▶ [About this task]: Copy exactly the lines of the data below that run from the line holding "largest local magnetic moment (spin contribution): 0.978" through the line holding "Ba2MnB2O6 (C2/m), spins", both ends included.

▶ [Supplied material]:
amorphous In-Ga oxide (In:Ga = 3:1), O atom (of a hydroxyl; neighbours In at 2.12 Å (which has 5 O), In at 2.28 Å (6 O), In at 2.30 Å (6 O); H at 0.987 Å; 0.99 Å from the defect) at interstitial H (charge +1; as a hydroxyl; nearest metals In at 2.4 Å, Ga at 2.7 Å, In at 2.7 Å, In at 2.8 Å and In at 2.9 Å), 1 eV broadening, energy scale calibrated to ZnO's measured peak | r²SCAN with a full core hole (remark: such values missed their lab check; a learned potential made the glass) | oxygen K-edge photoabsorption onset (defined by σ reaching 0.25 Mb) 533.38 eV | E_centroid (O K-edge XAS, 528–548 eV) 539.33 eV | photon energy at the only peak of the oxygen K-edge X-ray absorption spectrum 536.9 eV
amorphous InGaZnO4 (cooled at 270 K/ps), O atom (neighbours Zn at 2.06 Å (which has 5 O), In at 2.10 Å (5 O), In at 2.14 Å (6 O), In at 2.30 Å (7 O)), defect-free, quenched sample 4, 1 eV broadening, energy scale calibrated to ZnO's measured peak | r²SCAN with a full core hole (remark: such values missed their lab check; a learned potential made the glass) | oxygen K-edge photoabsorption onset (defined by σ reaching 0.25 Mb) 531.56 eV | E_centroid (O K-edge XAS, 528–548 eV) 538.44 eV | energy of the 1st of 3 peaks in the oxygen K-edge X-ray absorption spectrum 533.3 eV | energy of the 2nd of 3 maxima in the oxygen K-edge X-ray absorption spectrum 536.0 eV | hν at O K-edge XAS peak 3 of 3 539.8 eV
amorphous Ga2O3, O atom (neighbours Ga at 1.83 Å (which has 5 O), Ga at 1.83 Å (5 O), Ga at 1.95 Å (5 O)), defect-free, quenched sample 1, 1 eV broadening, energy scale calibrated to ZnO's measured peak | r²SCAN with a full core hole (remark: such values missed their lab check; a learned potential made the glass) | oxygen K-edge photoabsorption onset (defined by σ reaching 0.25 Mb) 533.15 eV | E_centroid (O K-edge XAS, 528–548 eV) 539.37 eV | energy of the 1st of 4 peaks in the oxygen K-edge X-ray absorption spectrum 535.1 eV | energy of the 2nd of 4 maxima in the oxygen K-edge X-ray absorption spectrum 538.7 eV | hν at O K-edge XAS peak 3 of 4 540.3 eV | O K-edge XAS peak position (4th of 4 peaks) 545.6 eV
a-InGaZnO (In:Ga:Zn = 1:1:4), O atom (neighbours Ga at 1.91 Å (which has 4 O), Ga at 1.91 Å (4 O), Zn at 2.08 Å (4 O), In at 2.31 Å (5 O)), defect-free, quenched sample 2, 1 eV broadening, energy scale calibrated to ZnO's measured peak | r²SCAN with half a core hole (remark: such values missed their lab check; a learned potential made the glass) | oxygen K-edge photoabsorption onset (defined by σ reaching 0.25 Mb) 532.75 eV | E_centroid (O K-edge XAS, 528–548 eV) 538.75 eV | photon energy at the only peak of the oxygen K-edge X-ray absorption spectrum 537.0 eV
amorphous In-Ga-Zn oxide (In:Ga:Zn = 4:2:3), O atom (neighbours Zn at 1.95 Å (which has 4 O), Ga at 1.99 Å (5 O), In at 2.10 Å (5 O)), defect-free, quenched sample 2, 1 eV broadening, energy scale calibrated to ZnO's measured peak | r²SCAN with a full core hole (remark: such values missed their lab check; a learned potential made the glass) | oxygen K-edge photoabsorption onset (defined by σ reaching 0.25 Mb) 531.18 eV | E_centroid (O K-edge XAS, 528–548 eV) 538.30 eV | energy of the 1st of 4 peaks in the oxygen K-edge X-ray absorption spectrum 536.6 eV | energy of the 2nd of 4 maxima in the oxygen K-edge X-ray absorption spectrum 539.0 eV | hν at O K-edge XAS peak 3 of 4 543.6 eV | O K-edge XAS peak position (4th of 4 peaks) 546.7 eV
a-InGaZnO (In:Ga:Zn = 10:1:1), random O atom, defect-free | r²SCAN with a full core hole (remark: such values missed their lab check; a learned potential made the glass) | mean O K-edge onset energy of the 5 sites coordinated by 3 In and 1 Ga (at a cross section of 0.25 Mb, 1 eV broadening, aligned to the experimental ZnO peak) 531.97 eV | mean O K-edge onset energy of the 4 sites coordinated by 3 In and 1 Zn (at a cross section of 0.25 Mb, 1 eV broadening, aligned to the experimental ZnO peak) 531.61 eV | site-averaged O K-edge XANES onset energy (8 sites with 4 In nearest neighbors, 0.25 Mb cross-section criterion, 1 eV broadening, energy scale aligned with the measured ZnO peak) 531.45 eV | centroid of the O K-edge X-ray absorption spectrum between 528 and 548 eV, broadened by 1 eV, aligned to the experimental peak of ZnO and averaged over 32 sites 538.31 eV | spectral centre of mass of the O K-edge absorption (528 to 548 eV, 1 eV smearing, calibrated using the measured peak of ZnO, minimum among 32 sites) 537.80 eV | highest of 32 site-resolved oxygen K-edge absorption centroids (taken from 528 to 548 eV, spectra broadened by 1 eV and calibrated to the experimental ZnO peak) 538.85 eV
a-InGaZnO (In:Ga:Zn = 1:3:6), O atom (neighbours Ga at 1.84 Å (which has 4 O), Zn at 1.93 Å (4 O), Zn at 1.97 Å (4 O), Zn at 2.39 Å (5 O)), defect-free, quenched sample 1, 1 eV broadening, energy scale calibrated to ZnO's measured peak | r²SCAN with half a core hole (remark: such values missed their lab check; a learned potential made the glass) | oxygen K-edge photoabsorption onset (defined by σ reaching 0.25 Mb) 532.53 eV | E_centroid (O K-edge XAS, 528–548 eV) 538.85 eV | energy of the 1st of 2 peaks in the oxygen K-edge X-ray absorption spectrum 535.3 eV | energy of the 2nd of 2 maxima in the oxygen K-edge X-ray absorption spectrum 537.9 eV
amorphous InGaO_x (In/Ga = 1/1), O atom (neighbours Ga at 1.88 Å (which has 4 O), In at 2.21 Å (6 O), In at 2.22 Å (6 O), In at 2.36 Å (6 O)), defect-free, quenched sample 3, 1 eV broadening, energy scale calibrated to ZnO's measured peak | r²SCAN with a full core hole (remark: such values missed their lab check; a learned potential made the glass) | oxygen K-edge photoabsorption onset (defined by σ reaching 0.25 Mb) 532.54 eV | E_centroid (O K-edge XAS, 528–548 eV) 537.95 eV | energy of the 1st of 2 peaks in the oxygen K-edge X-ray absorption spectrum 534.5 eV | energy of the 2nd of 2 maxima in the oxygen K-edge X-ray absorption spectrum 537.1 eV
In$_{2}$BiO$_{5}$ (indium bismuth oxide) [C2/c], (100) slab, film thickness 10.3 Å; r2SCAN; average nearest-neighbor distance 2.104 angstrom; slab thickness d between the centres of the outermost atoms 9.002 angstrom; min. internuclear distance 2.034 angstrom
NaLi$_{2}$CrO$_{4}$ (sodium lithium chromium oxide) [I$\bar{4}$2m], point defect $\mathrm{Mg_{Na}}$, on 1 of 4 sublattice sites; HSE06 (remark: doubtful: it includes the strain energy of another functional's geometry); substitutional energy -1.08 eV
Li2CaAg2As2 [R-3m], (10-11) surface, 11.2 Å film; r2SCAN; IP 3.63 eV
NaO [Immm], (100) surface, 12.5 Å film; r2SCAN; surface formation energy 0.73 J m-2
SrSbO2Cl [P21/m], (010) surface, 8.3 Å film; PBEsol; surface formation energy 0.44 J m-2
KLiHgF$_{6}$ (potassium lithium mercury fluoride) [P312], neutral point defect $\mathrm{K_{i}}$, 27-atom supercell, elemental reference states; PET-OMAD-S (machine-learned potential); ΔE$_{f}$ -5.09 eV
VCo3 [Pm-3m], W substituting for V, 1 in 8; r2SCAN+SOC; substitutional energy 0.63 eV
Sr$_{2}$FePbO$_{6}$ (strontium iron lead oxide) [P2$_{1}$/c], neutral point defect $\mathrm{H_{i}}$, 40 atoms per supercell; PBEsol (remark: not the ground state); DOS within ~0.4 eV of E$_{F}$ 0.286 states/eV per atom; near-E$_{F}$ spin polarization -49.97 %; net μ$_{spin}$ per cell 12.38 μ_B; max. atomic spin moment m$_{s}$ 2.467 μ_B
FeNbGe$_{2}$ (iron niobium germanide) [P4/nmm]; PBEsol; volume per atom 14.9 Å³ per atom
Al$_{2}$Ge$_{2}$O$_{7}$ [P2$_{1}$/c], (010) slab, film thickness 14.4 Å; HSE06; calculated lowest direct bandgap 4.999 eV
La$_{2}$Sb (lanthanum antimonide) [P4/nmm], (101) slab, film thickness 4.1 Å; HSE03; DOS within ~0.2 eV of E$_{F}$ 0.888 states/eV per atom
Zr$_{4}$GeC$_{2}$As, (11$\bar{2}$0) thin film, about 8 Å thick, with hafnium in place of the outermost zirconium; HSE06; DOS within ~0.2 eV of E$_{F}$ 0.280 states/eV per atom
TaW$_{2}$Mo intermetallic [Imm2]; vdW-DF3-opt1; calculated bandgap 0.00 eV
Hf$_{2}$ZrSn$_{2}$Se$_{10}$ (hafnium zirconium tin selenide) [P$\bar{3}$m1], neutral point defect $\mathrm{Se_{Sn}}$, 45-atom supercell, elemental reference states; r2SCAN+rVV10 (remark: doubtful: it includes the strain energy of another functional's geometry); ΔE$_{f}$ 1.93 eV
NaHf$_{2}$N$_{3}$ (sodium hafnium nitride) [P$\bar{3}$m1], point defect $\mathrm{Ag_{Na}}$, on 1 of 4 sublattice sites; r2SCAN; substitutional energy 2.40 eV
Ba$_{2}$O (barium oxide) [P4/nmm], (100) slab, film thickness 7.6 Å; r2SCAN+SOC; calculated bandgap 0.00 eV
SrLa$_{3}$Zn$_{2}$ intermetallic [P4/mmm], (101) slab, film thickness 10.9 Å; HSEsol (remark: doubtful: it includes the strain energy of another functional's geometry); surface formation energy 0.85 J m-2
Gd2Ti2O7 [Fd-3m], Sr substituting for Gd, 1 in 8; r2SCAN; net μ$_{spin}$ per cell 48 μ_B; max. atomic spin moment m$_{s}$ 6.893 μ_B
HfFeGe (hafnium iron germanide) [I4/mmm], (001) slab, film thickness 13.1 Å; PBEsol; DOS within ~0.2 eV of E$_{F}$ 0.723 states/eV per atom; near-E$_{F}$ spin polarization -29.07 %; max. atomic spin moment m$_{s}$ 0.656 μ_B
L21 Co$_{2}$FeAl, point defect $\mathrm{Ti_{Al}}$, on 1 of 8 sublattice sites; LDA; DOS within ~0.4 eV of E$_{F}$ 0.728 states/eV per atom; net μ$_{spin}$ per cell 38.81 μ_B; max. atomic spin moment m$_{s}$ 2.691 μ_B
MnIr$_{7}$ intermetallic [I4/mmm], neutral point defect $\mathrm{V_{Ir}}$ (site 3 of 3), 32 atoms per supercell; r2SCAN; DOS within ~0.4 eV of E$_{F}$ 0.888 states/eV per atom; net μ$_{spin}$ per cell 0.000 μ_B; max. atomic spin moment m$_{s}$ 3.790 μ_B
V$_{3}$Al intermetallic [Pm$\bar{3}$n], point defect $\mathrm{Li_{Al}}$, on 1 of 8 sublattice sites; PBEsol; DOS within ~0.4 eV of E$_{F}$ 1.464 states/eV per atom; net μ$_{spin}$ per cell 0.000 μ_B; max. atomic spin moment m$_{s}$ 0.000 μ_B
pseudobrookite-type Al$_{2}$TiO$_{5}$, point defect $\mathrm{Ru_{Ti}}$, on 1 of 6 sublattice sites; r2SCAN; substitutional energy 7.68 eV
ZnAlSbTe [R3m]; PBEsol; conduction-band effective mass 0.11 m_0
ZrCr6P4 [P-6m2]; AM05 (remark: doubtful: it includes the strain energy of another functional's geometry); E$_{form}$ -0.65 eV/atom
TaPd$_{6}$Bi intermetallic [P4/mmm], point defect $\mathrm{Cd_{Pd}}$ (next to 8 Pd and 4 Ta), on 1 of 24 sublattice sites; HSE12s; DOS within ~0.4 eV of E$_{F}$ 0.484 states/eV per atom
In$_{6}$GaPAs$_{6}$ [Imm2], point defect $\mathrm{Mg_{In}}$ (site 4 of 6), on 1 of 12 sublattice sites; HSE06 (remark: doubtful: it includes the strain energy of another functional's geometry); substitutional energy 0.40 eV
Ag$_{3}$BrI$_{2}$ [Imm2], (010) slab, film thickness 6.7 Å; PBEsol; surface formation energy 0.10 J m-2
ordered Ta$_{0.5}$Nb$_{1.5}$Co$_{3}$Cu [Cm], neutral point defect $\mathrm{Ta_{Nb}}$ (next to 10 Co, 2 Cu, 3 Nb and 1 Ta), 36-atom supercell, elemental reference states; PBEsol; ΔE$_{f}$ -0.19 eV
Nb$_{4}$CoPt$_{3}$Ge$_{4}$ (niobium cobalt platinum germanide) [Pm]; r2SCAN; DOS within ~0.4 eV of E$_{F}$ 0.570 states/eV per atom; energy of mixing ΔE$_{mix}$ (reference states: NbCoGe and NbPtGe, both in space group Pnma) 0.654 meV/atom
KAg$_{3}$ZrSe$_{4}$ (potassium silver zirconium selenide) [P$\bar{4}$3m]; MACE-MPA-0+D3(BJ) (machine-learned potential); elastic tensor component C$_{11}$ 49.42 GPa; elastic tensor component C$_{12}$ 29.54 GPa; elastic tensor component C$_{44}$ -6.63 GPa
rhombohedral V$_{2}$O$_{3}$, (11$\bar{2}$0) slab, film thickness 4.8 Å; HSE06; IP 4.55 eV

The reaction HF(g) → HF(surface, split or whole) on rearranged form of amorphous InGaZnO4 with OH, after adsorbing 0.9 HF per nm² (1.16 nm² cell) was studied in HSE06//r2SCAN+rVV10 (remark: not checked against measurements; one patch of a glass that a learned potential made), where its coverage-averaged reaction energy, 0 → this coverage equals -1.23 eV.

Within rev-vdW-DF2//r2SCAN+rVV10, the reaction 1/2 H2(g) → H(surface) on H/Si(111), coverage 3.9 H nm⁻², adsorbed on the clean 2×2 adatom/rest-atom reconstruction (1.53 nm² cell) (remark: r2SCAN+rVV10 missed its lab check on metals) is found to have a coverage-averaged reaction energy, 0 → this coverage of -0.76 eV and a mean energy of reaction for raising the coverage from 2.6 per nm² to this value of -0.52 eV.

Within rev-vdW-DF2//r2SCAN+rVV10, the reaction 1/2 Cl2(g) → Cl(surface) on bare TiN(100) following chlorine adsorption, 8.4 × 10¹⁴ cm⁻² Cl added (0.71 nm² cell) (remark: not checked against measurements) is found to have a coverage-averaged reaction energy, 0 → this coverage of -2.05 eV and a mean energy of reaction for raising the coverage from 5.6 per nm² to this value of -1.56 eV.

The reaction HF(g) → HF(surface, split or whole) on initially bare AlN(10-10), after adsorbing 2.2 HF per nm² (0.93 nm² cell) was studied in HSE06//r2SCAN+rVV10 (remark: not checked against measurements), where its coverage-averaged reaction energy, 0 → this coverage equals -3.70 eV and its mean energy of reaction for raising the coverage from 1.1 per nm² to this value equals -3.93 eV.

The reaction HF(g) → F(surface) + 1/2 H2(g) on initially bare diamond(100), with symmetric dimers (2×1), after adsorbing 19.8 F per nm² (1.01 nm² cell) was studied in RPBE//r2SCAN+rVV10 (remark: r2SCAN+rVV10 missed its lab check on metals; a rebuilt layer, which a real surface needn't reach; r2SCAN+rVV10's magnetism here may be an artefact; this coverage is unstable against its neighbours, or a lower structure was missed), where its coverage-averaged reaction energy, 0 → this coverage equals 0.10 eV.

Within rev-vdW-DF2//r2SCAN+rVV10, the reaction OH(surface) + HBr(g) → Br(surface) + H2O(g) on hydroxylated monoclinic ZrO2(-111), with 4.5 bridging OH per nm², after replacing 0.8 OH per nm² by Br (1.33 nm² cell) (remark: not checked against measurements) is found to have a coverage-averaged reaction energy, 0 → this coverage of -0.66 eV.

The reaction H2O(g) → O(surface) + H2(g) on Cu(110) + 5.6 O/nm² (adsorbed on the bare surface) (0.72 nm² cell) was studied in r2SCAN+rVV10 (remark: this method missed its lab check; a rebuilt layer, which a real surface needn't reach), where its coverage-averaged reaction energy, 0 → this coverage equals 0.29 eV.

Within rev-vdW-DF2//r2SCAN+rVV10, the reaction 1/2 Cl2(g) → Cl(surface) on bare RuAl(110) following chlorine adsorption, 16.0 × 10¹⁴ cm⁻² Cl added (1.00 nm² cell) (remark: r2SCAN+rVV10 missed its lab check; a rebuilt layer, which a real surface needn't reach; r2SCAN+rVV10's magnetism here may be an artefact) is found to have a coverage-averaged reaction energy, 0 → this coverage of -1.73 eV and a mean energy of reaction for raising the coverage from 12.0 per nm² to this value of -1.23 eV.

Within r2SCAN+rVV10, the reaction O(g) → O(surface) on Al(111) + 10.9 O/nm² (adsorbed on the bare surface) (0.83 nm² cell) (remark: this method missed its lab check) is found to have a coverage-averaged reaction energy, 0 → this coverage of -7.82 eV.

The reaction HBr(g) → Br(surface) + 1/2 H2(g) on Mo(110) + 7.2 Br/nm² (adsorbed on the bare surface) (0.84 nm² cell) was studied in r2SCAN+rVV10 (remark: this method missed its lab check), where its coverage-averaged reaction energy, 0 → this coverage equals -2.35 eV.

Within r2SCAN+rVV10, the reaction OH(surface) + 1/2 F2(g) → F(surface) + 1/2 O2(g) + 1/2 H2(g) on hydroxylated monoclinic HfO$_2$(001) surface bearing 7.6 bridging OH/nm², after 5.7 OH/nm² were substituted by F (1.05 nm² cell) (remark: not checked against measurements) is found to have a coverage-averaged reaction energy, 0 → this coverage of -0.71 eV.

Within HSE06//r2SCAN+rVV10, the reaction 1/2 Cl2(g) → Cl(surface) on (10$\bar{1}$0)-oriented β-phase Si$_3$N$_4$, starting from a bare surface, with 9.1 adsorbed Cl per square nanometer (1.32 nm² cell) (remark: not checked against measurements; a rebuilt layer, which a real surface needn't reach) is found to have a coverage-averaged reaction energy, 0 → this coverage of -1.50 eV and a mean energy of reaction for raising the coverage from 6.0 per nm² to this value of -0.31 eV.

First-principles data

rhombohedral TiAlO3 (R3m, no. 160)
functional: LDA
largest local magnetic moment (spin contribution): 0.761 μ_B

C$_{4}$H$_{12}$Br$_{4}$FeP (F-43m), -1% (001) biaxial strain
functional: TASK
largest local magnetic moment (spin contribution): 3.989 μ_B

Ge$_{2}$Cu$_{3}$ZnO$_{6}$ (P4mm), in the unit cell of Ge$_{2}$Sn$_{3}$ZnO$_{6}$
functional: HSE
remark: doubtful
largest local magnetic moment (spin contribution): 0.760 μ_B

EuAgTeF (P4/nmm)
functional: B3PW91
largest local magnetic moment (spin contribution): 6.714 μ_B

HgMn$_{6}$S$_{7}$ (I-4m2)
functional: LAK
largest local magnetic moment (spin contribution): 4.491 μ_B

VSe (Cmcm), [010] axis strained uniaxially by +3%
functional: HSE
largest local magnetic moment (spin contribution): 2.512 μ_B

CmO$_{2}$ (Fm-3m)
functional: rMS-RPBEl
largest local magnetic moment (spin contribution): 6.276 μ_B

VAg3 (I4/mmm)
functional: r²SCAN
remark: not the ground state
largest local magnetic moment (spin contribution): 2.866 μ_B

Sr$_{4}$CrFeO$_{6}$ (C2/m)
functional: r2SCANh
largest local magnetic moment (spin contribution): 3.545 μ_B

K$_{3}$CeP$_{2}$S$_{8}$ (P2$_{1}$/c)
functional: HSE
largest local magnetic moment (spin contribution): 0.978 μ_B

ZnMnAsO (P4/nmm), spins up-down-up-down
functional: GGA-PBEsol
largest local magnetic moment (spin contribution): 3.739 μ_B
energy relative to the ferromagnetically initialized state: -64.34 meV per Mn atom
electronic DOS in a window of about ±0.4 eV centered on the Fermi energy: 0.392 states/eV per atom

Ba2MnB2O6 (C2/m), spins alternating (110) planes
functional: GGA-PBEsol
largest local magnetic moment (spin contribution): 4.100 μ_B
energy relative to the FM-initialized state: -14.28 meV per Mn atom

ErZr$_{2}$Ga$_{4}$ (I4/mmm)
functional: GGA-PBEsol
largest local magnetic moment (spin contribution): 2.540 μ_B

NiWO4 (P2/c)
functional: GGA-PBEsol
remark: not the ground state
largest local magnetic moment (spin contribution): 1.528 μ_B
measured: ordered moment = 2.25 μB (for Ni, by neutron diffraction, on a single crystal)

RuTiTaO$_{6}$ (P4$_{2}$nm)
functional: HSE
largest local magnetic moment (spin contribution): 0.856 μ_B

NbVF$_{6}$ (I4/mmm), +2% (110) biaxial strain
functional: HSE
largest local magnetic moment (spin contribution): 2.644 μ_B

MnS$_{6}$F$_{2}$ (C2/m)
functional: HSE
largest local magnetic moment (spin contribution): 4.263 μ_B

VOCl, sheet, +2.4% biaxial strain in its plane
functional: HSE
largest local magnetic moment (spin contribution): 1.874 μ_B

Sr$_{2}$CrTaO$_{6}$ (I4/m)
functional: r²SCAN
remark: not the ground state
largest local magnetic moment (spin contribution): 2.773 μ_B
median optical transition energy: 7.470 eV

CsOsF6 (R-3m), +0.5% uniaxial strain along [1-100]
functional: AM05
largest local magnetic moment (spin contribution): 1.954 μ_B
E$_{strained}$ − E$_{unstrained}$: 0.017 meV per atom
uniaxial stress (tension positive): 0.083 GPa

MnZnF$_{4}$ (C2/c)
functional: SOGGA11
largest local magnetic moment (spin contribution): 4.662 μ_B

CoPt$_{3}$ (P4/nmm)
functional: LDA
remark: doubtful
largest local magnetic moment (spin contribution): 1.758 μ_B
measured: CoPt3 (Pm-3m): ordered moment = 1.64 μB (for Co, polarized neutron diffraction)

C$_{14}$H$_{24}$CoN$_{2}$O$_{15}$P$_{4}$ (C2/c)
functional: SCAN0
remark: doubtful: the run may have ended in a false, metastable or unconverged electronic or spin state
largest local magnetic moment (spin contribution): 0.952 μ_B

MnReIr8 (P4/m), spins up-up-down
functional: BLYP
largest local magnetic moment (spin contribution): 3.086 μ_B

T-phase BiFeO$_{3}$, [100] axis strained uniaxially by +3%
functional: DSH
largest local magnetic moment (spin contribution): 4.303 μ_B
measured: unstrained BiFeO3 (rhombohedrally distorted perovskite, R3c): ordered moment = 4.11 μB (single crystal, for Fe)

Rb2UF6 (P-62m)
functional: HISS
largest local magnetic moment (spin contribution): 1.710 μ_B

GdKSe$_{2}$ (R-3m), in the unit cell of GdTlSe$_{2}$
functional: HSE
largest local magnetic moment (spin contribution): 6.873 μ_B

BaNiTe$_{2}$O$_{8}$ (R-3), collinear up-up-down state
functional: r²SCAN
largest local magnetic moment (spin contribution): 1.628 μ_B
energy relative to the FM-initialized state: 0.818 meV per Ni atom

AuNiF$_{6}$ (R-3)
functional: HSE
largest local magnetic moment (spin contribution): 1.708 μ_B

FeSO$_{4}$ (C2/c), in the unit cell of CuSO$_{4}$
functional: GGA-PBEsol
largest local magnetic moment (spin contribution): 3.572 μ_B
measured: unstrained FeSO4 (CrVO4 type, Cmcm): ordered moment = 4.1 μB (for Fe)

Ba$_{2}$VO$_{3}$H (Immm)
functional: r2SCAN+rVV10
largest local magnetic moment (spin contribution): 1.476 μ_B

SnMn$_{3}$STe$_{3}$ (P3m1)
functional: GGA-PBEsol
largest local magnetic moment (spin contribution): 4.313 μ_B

▶ [Problem solution]:
largest local magnetic moment (spin contribution): 0.978 μ_B

ZnMnAsO (P4/nmm), spins up-down-up-down
functional: GGA-PBEsol
largest local magnetic moment (spin contribution): 3.739 μ_B
energy relative to the ferromagnetically initialized state: -64.34 meV per Mn atom
electronic DOS in a window of about ±0.4 eV centered on the Fermi energy: 0.392 states/eV per atom

Ba2MnB2O6 (C2/m), spins alternating (110) planes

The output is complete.